I've mentioned this survey several times before, but this time I bring news of the 2009 survey opening to participants.
This year the survey covers five countries (China, India, Israel, UK
and US) in two industries (technology and life sciences). If you are
CEO or CFO of a startup company in any of these countries/industries
then I encourage you to participate
in the survey. It doesn't cost anything to participate (other than the
30-60 minutes it takes to complete the survey) and the benefit is that
you get the full results once they are published.
In years past,
the results were published in a PDF and a hardcopy book, but starting
in 2009 the results will be published online via a password protected,
members-only site (so participating is really the only way you can get
the results).
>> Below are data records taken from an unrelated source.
First-principles data

CsO2 in C2/m / r2SCAN / energy above the convex hull: 0.0 meV/atom / cohesive energy: 3.08 eV atom⁻¹ / mass density: 3.88 g/cm3; vs experiment: CsO2 (tetragonal, I4/mmm): density = 3.8 g/cm³
Al5Ru6Mo in Immm / r2SCAN (remark: metallic, and in good metals electrons carry most of the heat) / ratio of bulk to shear moduli (K/G): 1.92 / longitudinal sound velocity: 6.83 km/s / transverse acoustic velocity: 3.79 km/s / average acoustic velocity: 4.22 km/s / Debye temperature T_D: 527 K / κ_min: 1.4 W m-1 K-1
Cs2In2Te6O16 in P-1 / r2SCAN / Te 5s PDOS per atom integrated over occupied states: 1.3 / band center ε_5s − E_VBM of occupied Te states: -7.99 eV / Te 5p PDOS per atom integrated over occupied states: 1.9 / band center ε_5p − E_VBM of occupied Te states: -3.94 eV / O 2p PDOS per atom integrated over occupied states: 5.0 / band center ε_2p − E_VBM of occupied O states: -2.28 eV
Rh2CuB in Cmcm / r2SCAN / Re ε_r at 633 nm wavelength: 5.0 / imaginary part of the dielectric function at 633 nm: 23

First-principles data

Formula, Space group, System, Theory, Computed smallest direct gap [eV], measured
ZnO, P63/mmc, -, GW (G0W0@PBE), 1.898, ZnO (P63mc): band gap = 3.4 eV (0 K)
Mo3WS8, P-6m2, -1.5% uniaxial strain along [11-20], HSE06@PBE, 2.338, -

{"formula": "amorphous Si0.65N0.18O0.09C0.08 (2.671 g/cm3)", "xc": "r2SCAN+rVV10", "remark": "a learned potential made the glass; this method failed its lab check; its conductivities tend to be low", "κ at 300 K in the Allen-Feldman model [W/(m·K)]": 0.854, "thermal diffusivity a (T = 300 K) [mm²/s]": 0.441}
{"formula": "amorphous Al65Si35 oxynitride with 25% N", "xc": "r2SCAN+rVV10", "remark": "a learned potential made the glass; this method failed its lab check; its conductivities tend to be low", "κ at 300 K in the Allen-Feldman model [W/(m·K)]": 1.31, "thermal diffusivity a (T = 300 K) [mm²/s]": 0.586}
{"formula": "amorphous Zr66Sc22Al6Nb6 oxide", "xc": "r2SCAN+rVV10", "remark": "a learned potential made the glass; this method failed its lab check; its conductivities tend to be low", "κ at 300 K in the Allen-Feldman model [W/(m·K)]": 1.11, "thermal diffusivity a (T = 300 K) [mm²/s]": 0.434}
{"formula": "amorphous Nb0.36Ti0.36Ta0.28O2.32", "xc": "r2SCAN+rVV10", "remark": "a learned potential made the glass; this method failed its lab check; its conductivities tend to be low", "κ at 300 K in the Allen-Feldman model [W/(m·K)]": 0.800, "thermal diffusivity a (T = 300 K) [mm²/s]": 0.356}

r²SCAN run on SrAl₂O₇B₂ (R3̄c) finished: magnetic moment per atom = 0.0 μ_B/atom
r2SCAN+rVV10 run on AlZn₂AgSe₄ (I4̄2m) finished: magnetic moment per atom = 0.0 μ_B/atom
r2SCAN+rVV10 run on InSb₂Se (C2/m) finished: magnetic moment per atom = 0.0 μ_B/atom
r2SCAN+rVV10 run on simple cubic P finished: magnetic moment per atom = 0.0 μ_B/atom
r2SCAN+rVV10 run on ZnGeP₂O₈ (C2/m) finished: magnetic moment per atom = 0.0 μ_B/atom
r2SCAN+U run on CrAl₂Li₃O₆ (C2/m) finished: magnetic moment per atom = 0.0 μ_B/atom
HSE06 run on BaBi2O4 (C2/m) finished: magnetic moment per atom = 0.0 μ_B/atom
r²SCAN run on BaCdPF (P4/nmm) finished: magnetic moment per atom = 0.0 μ_B/atom
r²SCAN run on Fe₄LuB (P6/mmm) finished: magnetic moment per atom = 1.4 μ_B/atom [measured: saturation moment per atom = 0.87 μB (CeCo4B type, 4.2 K)]
r2SCAN+rVV10 run on ZnCe₂As₄ (Cmm2) (remark: the magnetic order is undecided) finished: magnetic moment per atom = 0.0 μ_B/atom
r²SCAN run on Ag₂SO₃ (P2₁/c) finished: magnetic moment per atom = 0.0 μ_B/atom
r²SCAN run on Au₅BaSi₂ (Pnma) finished: magnetic moment per atom = 0.0 μ_B/atom
r²SCAN run on Cu₅Ge (P6̄2m) finished: magnetic moment per atom = 0.0 μ_B/atom
r2SCAN+rVV10 run on hexagonal ZnIn2S4 (P-3m1) finished: magnetic moment per atom = 0.0 μ_B/atom
r²SCAN run on Rh₄Mg₃B₂ (Cmmm) finished: magnetic moment per atom = 0.0 μ_B/atom
r²SCAN run on CsCl-type WTa finished: magnetic moment per atom = 0.0 μ_B/atom
r²SCAN run on Sn₄Au₃Li (P6₃mc) finished: magnetic moment per atom = 0.0 μ_B/atom
PBEsol run on AlMn₃C (Pm3̄m) finished: magnetic moment per atom = 0.7 μ_B/atom [measured: saturation moment per atom = 0.756 μB]
r2SCAN+U run on IrFeO₄ (P2/c) finished: magnetic moment per atom = 0.5 μ_B/atom
r2SCAN+U run on tetragonal perovskite VPbO₃ finished: magnetic moment per atom = 0.0 μ_B/atom
r²SCAN run on Y₄Sr₃O₉ (R32) finished: magnetic moment per atom = 0.0 μ_B/atom
r2SCAN+U run on Mo₃CoK₄O₁₂ (P1̄) finished: magnetic moment per atom = 0.0 μ_B/atom
r2SCAN+rVV10 run on luzonite-type In₀.₂₅Ga₀.₇₅P finished: magnetic moment per atom = 0.0 μ_B/atom
r²SCAN run on MgYO (Cmce) finished: magnetic moment per atom = 0.0 μ_B/atom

Calculations on CdIn2P4Sn (P-42m) with r2SCAN+rVV10 yield an average volume per atom of 25.3 Å^3/atom.
With r2SCAN, we obtain for Al3Cs3OSSe4 (P-1) an average volume per atom of 33.0 Å^3/atom.
Experiment gives As2S3 (P21/c) a volume of 23.38 Å³/atom (diffraction). Calculations on As2S3 (P6_3) with rev-vdW-DF2 yield an average volume per atom of 25.5 Å^3/atom.
Calculations on Sc2RuSn (Fm-3m) with r2SCAN yield an average volume per atom of 19.1 Å^3/atom.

Simulation summary

According to DFT (r2SCAN), AuFeNi2 [I4/mmm, no. 139] (remark: the magnetic order is undecided) has a maximum local magnetic moment of 3.19 μB, a saturation magnetization of 1.02 T, a spin polarization ratio at the Fermi energy (absolute value) of 48 % and a lowest energy among non-FM spin configurations, referenced to FM of 0.0 meV per magnetic atom.
At the r2SCAN+U+rVV10 level, BiCuNi2O6 [R-3] shows a magnetization M of 0.00 μ_B/atom.
At the HSE06+D3 level, BiCo2GaO5 [P21/c, no. 14] shows a magnetization M of 0.00 μ_B/atom.
According to DFT (r2SCAN), AgCrZr2 [P4mm, no. 99] (remark: the magnetic order is undecided) has a magnetization M of 0.10 μ_B/atom.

At the HSE06 level, Zn at the Si position in β-silicon nitride in P63/m (charge q = 0, electron spin 1, symmetry ≈ Cs) shows a net spin on all the N atoms of 1.97 electrons, a net spin on all the Si atoms of 0.00 electrons and a net spin on all the Zn atoms of 0.02 electrons.

At the DD-PBE0 on HSE06 geometries level, a vacancy on the Si sublattice in orthorhombic disilicon dinitride oxide in Cmc21 (spin-1/2 center with charge -3 and roughly C1 symmetry) shows a net spin on all the N atoms of 0.96 electrons, a net spin on all the O atoms of 0.01 electrons and a net spin on all the Si atoms of 0.03 electrons.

Calculated properties

| compound | symmetry | case | method | remark | ionization potential [eV] | measured |
|---|---|---|---|---|---|---|
| rhombohedral ordered Hg$_{0.5}$Zn$_{0.5}$Te (11-20) | R3m, rhombohedral | 11.1 Å film | r2SCAN+D4 | - | 5.2 | - |
| 3R-WS$_{2}$ | - | 2D sheet, 2 layers | r2SCAN | doubtful | 5.4 | WS2 (R3m): ionisation energy = 5.74 eV (film, 1 layer) |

Simulation summary

GaAl2AsSb2 (Imm2)
functional: HSE06@PBE
calculated band gap E_g: 1.1 eV

intermetallic RuFeNiAl (F-43m, No. 216)
functional: GGA-PBE
cell volume per atom: 13 Å3/atom

hafnium titanium vanadium nitride HfTi3VN5 (Cm, No. 8), (100) in-plane biaxial strain of -1%
functional: MACE-MPA-0 (machine-learned potential)
E(ε) − E(0): 2.883 meV per atom
average in-plane stress (tensile positive): -4.746 GPa

ordered PbSe0.6Te0.4 (C2/m, No. 12), (0001) in-plane biaxial strain of -0.8%
functional: GFN1-xTB (tight binding)
cell volume per atom: 27 Å3/atom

Formula  Symmetry  Theory  Volume [Å³/atom]
WMo2 intermetallic  P-1  GGA-PBEsol  15.5
NbAl8  I4/mmm  LDA+SOC  15.8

I think the 2009 data will be very interesting as it
will reflect the effects of the overall economy as well as provide
global comparisons. Don't miss the opportunity to get the 2009 data...take the survey now!
If
you haven't seen the results of this survey before, I'm including both
of last year's unabridged reports results below. It's actually pretty
simple, yet since the data is otherwise so hard to find it's pretty
powerful. Basically the survey collects salary, cash bonus and equity
information for the top executives in private companies (mostly
venture- and preventure-backed companies). The survey also collects
information about the background of the executives and of the company
(like location, size, funding, industry, etc.). The report is then
able to give ranges of compensation based on these attributes.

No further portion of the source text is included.